Why an unset variable gets evaluated as 0 in bash if statement

Question

I'm trying to understand why an unset variable gets evaluated as 0. in some scripts im writing the variable will be set only if needed and some time it does not. so this kind of behave will result with incorrect output. does it mean i must preset all my variables or at least add check that they are set ?

#!/bin/bash
#myvalue=0  #comment to simulate an unset variable.

if [[ $myvalue -eq 0 ]] ; then
   echo "OK"
fi

result with OK:

bash -x test.sh
+ [[ '' -eq 0 ]]
+ echo OK
OK

Answer 1

If you want the literal value to be the comparison use = instead of -eq.

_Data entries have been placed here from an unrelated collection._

Computed values

| Formula | Symmetry | Theory | Theoretical E_g (with SOC) [eV] |
|---|---|---|---|
| Ni8CrGe7Te8O48 | P1 | r2SCAN+U | 1.15 |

Computed values

Calculations on Ni3MgO4 (Pm-3m) with r2SCAN yield an E_form of -1.64 eV atom⁻¹.
Calculations on cubic tin dioxide (Pa-3) with r2SCAN yield an E_form of -1.77 eV atom⁻¹. In experiments on SnO2 (tetragonal, P42/mnm), the formation enthalpy is -580.7 kJ/mol, or -2.006 eV/atom (298 K).
Calculations on Be2Si7S16 (I-42m) with HSE06 yield an E_form of -0.79 eV atom⁻¹.
With HSE06, we obtain for SnCu2SiS4 (P31) an E_form of -0.53 eV atom⁻¹.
compound & case & method & remark & result \\
\hline
a free-standing (101) film of 8 cation layers cut from polar orthorhombic (Pca21) ZrO2 & polar axis c, 1×2 cell, with 1 × (F⁻ added on the positive face and O replaced by F on the negative face) per 74 Å² cell & one-shot HSE06 on r2SCAN+rVV10 orbitals and geometries & this method missed its lab check; the k-mesh can miss a band edge & ionisation energy (from the bulk band edge, polarization's positive face) 8.14 eV; ionisation energy (from the bulk band edge, polarization's negative face) 8.25 eV \\
free-standing (011) slab of polar orthorhombic (Pca21) Hf$_{0.5}$Zr$_{0.5}$O$_{2}$ with 8 cation layers & polar along c, alternating Hf/Zr cation planes, 37 Å² surface cell with 1 O per face exchanged for 2 Cl each, faces named after the polarization direction as cut & r2SCAN+rVV10 & not checked against measurements; the film left that phase as it relaxed, and what it became depends on the search; the k-mesh can miss a band edge & ionisation energy (polarization's positive face) 8.22 eV; ionisation energy (polarization's negative face) 8.30 eV; electron affinity (polarization's positive face) 4.27 eV; electron affinity (polarization's negative face) 4.35 eV; computed band gap (counting any surface states) 3.95 eV \\
Pbcn HfO$_{2}$ (111) slab in vacuum (5 cation layers) & hkl relative to a 4.9 Å × 5.7 Å × 5.2 Å cell, unpassivated & one-shot HSE06 on r2SCAN+rVV10 orbitals and geometries & not checked against measurements; the k-mesh can miss a band edge & ionisation energy (mean of both faces) 7.79 eV; electron affinity (mean of both faces) 2.06 eV; computed band gap (counting any surface states) 5.73 eV \\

{"formula": "L12 MnNi3", "sg": "#221", "xc": "r2SCAN", "volume magnetization μ_0M [T]": 1.45, "P(E_F) [%]": -30, "experiment": "saturation magnetisation = 1.09 T (0 K, atomically ordered, absolute saturation)"}
{"formula": "Sr3HfTi2O9", "sg": "#164", "case": "(10-10) face, top layer a half layer of O, then SrTiO, 2 O and SrHfO", "xc": "r2SCAN", "E_surf [J/m^2]": 1.14}
{"formula": "cubic magnesium silicide", "case": "neutral Si monovacancy (V_{Si}), silicon-rich environment", "xc": "r2SCAN", "energy of formation [eV]": 2.56}
{"formula": "Mg4ZnO5", "sg": "C2/m", "case": "O vacancy, site 4i at 0.4 0 0.1", "xc": "r2SCAN with HSE06 band edges", "remark": "further charges may be stable", "charge-state transition level (+2/+1) referenced to the VBM [eV]": 2.54, "charge-state transition level (+2/+1) under the CBM [eV]": 2.86, "charge-state transition level (+1/0) referenced to the VBM [eV]": 3.05, "charge-state transition level (+1/0) under the CBM [eV]": 2.35}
DFT results

formula	symmetry	method	calculated band gap [eV]	experiment
Cs2CaSnF6	Fm-3m	HSE06+D3	5.32	-
Ni7 O8 V1	Fm$\bar{3}$m, #225	r²SCAN+U	0.92	-
CsGa2F6	Fd-3m	r²SCAN	0.00	-
Cu1 Ga1 Hg2 Mg1 Te5	C222$_1$, #20	HSE06	1.06	-
Ba3 O9 Y4	R$\bar{3}$c, #167	DD-RSH-CAM with spin-orbit coupling	6.59	Ba3 O9 Y4 (R3): band gap = 5.59 eV (powder, diffuse reflectance)
ordered Mg$_{0.25}$Cd$_{0.5}$Zn$_{0.25}$Sb	P2$_1$, #4	HSE06	0.72	-
Ba1 La2 Mn1 O5	I4/mcm, #140	r²SCAN+U	2.75	-
Y3ScO6	R-3	HSE06	6.22	-
PbTe	P63/mmc	HSE06	0.92	PbTe (phase not stated): band gap = 0.3 eV (298 K, from conductivity slope or optical absorption edge, not stated which)
Pd1 Pt2 Se3	P4$_2$/mbc, #135	HSE06	0.97	-
La2 Y1	P6$_3$/mmc, #194	PBEsol	0.00	-
cubic perovskite barium bismuth oxide	-	r²SCAN+rVV10	0.00	-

First-principles data

According to DFT (r2SCAN), the Pt-Cd-Zn compound Pt6CdZn3 [P21/m] has a ΔEf of -0.47 eV per atom.
According to DFT (r2SCAN), NiCoO3 [R-3] has a ΔEf of -1.20 eV per atom.
According to DFT (r2SCAN), Sc2TiNi3 [Immm] has a ΔEf of -0.46 eV per atom.
In the lab, Na2CrO4 (Cmcm) shows a formation enthalpy of -1342.2 kJ/mol (298 K). According to DFT (r2SCAN), the sodium chromium oxide Na2CrO4 [Cmcm] has a ΔEf of -2.06 eV per atom.
At the BEEF-vdW level, the titanium platinum silicide TiPtSi [Pnma] shows a ΔEf of -0.95 eV per atom.
According to DFT (r2SCAN), the Hf-Os-Rh compound Hf2OsRh [Fm-3m] has a ΔEf of -0.82 eV per atom.
According to HSEsol, In5As3Se3 [Pmm2] has a ΔEf of -0.46 eV per atom.
According to r2SCAN+U, the magnesium manganese telluride MgMnTe2 [P-4m2] has a ΔEf of -0.83 eV per atom.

Computed values

MgAl2GeO6 [R3] by PBEsol → hole eff. mass (directional harmonic avg.) 2.072 m_e
SrLa2SnO6 [R-3] by SCAN → hole eff. mass (directional harmonic avg.) 1.210 m_e
AlPSiS [P3m1] by r²SCAN+D3(BJ) → hole eff. mass (directional harmonic avg.) 0.552 m_e, G_VRH 23.67 GPa, Young's modulus E in the Hill approximation 58.86 GPa, elastic modulus C11 151.4 GPa, elastic modulus C12 32.85 GPa
Pb2SnTiO6 [P4/mmm] by r²SCAN → hole eff. mass (directional harmonic avg.) 0.516 m_e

Simulation summary

## orthorhombic Ni₆Pd₂Sn₃Sb [No. 25]
DFT-PBEsol results
near-Fermi-level density of states (DOS, window half-width ≈ 0.4 eV): 0.650 states/eV per atom
polycrystalline shear modulus in the Voigt-Reuss-Hill approximation: 46.20 GPa
VRH Young's modulus: 125.3 GPa
ω_max(Γ) of the simulation cell: 286.8 cm-1
VRH Poisson's ratio: 0.356
longitudinal acoustic velocity (polycrystalline average): 4.763 km/s

## orthorhombic ZrTa₃C₄ [No. 47], neutral vacant Ta site (site 1 of 2), cell size N_atoms = 32
r²SCAN+SOC results
remark: doubtful
near-Fermi-level density of states (DOS, window half-width ≈ 0.4 eV): 0.243 states/eV per atom

## Ni7Sn [Fm-3m], neutral N interstitial, 32-atom cell
DFT (LDA) results
near-Fermi-level density of states (DOS, window half-width ≈ 0.4 eV): 1.382 states/eV per atom
spin polarisation of the electronic states near the Fermi level: -19.40 %
total magnetic moment per cell: 5.439 Bohr magnetons
highest spin moment of any atom: 0.449 Bohr magnetons

## tetragonal Ta₂FeB₂ [No. 127], neutral vacant B site, cell size N_atoms = 30
HSE12s results
near-Fermi-level density of states (DOS, window half-width ≈ 0.4 eV): 0.240 states/eV per atom
spin polarisation of the electronic states near the Fermi level: -0.75 %
total magnetic moment per cell: 14.09 Bohr magnetons
highest spin moment of any atom: 3.147 Bohr magnetons

## delta-WN [P-6m2], Se substituting for N, 1 in 18
hybrid DFT (HSE06) results
remark: doubtful: the cells may differ in a second way, such as a distortion that only some of them made, so their differences needn't come from the stated change
near-Fermi-level density of states (DOS, window half-width ≈ 0.4 eV): 0.346 states/eV per atom

## IrO2 [Pa-3], F substituting for O, 6.25% F
DFT-PBEsol results
near-Fermi-level density of states (DOS, window half-width ≈ 0.4 eV): 0.593 states/eV per atom

## delta-Al3Ni2 [P-3m1], Pb substituting for Ni, 1 in 12
HSE12s results
near-Fermi-level density of states (DOS, window half-width ≈ 0.4 eV): 0.174 states/eV per atom

## CaPtPdGa2 [I-4m2], Sn substituting for Ga, 1 in 10
WC results
near-Fermi-level density of states (DOS, window half-width ≈ 0.4 eV): 0.499 states/eV per atom

## La2IrPd [Fm-3m], Ni substituting for Ir, 1 in 8
HISS results
near-Fermi-level density of states (DOS, window half-width ≈ 0.4 eV): 0.484 states/eV per atom

## trigonal Zr₂Pd₄ZnAl [No. 164], neutral vacant Zn site, cell size N_atoms = 72
r²SCAN+D3(BJ) results
near-Fermi-level density of states (DOS, window half-width ≈ 0.4 eV): 0.531 states/eV per atom

## PtMn [P4/mmm], Si substituting for Mn, 1 in 16
hybrid DFT (HSE06) results
remark: not the ground state
near-Fermi-level density of states (DOS, window half-width ≈ 0.4 eV): 0.209 states/eV per atom
spin polarisation of the electronic states near the Fermi level: -4.21 %
total magnetic moment per cell: 68.8 Bohr magnetons
highest spin moment of any atom: 4.315 Bohr magnetons

## monoclinic Sc₃Cu₄Ge₄ [No. 12], Zr replacing Sc (6-fold site), 1 in every 9 substituted
AM05 results
near-Fermi-level density of states (DOS, window half-width ≈ 0.4 eV): 0.260 states/eV per atom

tetragonal Sr-Pd-Ga compound SrPd8Ga4 (I4/mmm, No. 139)
functional: r2SCAN meta-GGA
states at the Fermi level: 0.32 per eV per atom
Calculated properties

Crystal & Space group & Case & Functional & Volume [Å³/atom] \\
\hline
ordered In$_{0.5}$Ga$_{1.5}$SSe$_2$ & #8 & - & DFT-PBEsol & 28.6 \\
ordered AuIn$_{0.5}$Al$_{0.5}$Te$_2$ & #82 & - & DFT (r2SCAN) & 31.6 \\
LaZr$_2$Ir$_2$ & #139 & - & optB88-vdW & 23.0 \\
Cr3Si-type Mo$_3$Sn & - & - & PET-OMat-S (machine-learned potential) & 16.6 \\
AgSb3O6 & P2/m & - & hybrid DFT (HSE06) & 15.7 \\
pyrite-type zinc peroxide & - & -3% biaxial strain in the (001) plane & SevenNet-l3i5 (machine-learned potential) & 9.9 \\
Ga$_2$S$_2$Se & #9 & -1% biaxial strain in the (001) plane & PET-OMat-S (machine-learned potential) & 24.0 \\
IrRhPt$_4$Al$_4$ & #12 & - & DFT (r2SCAN) & 15.1 \\
TiWCu & P4/nmm & - & BEEF-vdW & 15.0 \\
B4AlN2As3 & R3m & - & PET-OMAD-S (machine-learned potential) & 11.6 \\
HfZr$_2$SiO$_8$ & #121 & at 20 GPa & hybrid DFT (HSE06) & 9.9 \\
AlPS$_3$Se & #1 & -0.8% biaxial strain in the (001) plane & PET-OMat-S+D3(BJ) (machine-learned potential) & 22.3 \\
HgSb$_2$Se$_2$Cl$_2$ & #12 & - & PET-OMAD-S+D3(BJ) (machine-learned potential) & 25.3 \\
Ti$_2$W & #139 & - & PET-OMAD-S (machine-learned potential) & 16.0 \\
ordered Ge$_{0.5}$Si$_{0.5}$C & #160 & at 10 GPa & DFT (r2SCAN) & 11.1 \\
ordered Sr$_{1.5}$Ca$_{0.5}$SnO$_4$ & #6 & - & hybrid DFT (HSE06) & 14.3 \\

if [[ $myvalue = 0 ]] ; then
    echo "OK"
fi

The arithmetic binary operator (-eq) returns true if arg1 is equal to 0, which $myvalue is, whether set to 0 or not set at all... '' is null, which equals zero.

Answer 2

The -eq operator inside [[ ... ]], since it only applies to integer values, triggers arithmetic evaluation of its operands. In an arithmetic expression, unset variables default to 0. A more obvious demonstration of arithmetic evaluation:

$ if [[ 3 -eq "1 + 2" ]]; then echo equal; fi
equal

Note that in your example, you don't even need to expand the parameter first; the arithmetic evaluation will do it for you:

$ if [[ myvalue -eq 0 ]]; then echo equal; fi
equal
$ myvalue=3
$ if [[ myvalue -eq 3 ]]; then echo equal; fi
equal

Also, this is specific to the bash [[ ... ]] command. With POSIX [, -eq does not trigger arithmetic evaluation.

$ if [ "$myvalue" -eq 0 ]; then echo equal; fi
bash: [: : integer expression expected
$ if [ myvalue -eq 0 ]; then echo equal; fi
bash: [: myvalue: integer expression expected